• **What to produce**:
From the records below, extract only the lines running from the line with "r²SCAN+rVV10 | 18.9 | - |" to the line with "r2SCAN | 20.5 | - |", both lines included, reproducing them exactly.

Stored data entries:

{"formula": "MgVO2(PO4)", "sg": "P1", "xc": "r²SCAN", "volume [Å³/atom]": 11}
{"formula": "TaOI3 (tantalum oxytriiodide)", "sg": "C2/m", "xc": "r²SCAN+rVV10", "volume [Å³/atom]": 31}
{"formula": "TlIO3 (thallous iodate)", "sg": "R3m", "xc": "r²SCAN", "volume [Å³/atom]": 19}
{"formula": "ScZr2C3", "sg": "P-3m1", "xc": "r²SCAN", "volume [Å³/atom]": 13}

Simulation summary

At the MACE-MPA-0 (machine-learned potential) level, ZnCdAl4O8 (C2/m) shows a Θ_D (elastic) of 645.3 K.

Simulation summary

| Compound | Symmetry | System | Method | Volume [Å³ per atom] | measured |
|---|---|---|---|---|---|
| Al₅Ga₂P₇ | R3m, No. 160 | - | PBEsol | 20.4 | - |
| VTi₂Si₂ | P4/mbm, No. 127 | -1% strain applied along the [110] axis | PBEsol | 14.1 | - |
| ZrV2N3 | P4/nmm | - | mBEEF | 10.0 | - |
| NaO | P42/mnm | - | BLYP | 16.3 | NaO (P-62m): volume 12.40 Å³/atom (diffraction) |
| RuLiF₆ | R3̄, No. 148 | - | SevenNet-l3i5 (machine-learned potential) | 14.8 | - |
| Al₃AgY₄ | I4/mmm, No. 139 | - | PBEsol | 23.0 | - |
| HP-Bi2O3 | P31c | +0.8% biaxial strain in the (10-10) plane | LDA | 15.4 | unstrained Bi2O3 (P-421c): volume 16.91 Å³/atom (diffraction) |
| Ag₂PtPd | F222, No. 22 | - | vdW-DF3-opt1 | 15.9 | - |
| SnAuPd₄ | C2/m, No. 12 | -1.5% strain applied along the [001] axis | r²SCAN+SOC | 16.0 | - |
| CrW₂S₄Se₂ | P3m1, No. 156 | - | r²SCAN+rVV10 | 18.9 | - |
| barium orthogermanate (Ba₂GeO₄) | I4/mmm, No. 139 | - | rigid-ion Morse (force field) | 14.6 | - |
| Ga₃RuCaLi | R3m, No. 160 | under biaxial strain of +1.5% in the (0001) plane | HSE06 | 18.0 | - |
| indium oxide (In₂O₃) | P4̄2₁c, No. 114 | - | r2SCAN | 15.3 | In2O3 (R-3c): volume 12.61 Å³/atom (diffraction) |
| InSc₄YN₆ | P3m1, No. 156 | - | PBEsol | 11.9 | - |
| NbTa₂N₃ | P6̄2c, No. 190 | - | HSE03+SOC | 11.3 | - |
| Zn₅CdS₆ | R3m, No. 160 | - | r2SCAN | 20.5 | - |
...
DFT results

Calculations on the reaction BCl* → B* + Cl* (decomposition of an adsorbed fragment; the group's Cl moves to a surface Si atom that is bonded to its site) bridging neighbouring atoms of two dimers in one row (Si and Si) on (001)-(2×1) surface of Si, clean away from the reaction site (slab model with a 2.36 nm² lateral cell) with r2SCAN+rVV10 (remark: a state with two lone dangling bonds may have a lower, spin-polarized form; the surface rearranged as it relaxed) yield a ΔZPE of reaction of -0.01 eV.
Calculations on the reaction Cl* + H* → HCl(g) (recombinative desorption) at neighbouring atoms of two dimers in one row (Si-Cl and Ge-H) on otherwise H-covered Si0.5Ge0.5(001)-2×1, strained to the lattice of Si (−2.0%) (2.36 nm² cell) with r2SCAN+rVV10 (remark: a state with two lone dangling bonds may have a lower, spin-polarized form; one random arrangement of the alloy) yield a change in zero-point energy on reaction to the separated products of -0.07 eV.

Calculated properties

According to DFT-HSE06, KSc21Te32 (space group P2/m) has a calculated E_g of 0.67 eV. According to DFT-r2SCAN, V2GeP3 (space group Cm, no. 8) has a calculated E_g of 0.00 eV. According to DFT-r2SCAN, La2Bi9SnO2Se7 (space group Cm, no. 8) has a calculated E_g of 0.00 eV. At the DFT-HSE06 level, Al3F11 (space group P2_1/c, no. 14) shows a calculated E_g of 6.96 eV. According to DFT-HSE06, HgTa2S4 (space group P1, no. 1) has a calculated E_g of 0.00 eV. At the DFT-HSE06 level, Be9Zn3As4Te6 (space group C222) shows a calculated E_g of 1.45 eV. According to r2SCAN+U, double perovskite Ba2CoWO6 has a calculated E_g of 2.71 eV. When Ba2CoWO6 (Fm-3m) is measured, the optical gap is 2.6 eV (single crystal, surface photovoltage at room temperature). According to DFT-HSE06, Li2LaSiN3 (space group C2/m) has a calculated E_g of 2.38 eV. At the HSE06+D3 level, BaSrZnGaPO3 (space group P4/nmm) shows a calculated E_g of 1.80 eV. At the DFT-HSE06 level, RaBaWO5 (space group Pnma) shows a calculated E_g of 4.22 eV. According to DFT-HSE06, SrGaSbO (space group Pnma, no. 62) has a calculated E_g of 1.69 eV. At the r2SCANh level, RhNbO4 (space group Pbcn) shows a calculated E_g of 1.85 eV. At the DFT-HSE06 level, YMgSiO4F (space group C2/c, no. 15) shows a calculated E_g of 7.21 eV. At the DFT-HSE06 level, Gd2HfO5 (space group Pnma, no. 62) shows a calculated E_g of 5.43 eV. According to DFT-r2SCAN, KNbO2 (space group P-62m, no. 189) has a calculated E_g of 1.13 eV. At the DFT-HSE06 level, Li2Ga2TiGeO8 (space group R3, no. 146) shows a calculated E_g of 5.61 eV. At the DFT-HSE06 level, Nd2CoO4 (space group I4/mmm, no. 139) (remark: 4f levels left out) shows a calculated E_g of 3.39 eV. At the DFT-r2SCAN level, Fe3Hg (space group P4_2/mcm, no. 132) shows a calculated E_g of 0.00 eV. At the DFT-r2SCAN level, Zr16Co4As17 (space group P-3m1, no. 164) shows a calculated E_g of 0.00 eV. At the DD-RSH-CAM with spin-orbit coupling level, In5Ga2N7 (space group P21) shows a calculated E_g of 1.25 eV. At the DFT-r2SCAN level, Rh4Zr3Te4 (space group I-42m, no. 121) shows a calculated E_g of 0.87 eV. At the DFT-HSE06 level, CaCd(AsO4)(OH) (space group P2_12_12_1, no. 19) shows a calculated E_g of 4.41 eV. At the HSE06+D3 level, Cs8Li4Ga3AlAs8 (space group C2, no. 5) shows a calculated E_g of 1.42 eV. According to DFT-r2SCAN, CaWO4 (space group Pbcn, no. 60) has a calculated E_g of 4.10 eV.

• **Answer to this exercise**:
| CrW₂S₄Se₂ | P3m1, No. 156 | - | r²SCAN+rVV10 | 18.9 | - |
| barium orthogermanate (Ba₂GeO₄) | I4/mmm, No. 139 | - | rigid-ion Morse (force field) | 14.6 | - |
| Ga₃RuCaLi | R3m, No. 160 | under biaxial strain of +1.5% in the (0001) plane | HSE06 | 18.0 | - |
| indium oxide (In₂O₃) | P4̄2₁c, No. 114 | - | r2SCAN | 15.3 | In2O3 (R-3c): volume 12.61 Å³/atom (diffraction) |
| InSc₄YN₆ | P3m1, No. 156 | - | PBEsol | 11.9 | - |
| NbTa₂N₃ | P6̄2c, No. 190 | - | HSE03+SOC | 11.3 | - |
| Zn₅CdS₆ | R3m, No. 160 | - | r2SCAN | 20.5 | - |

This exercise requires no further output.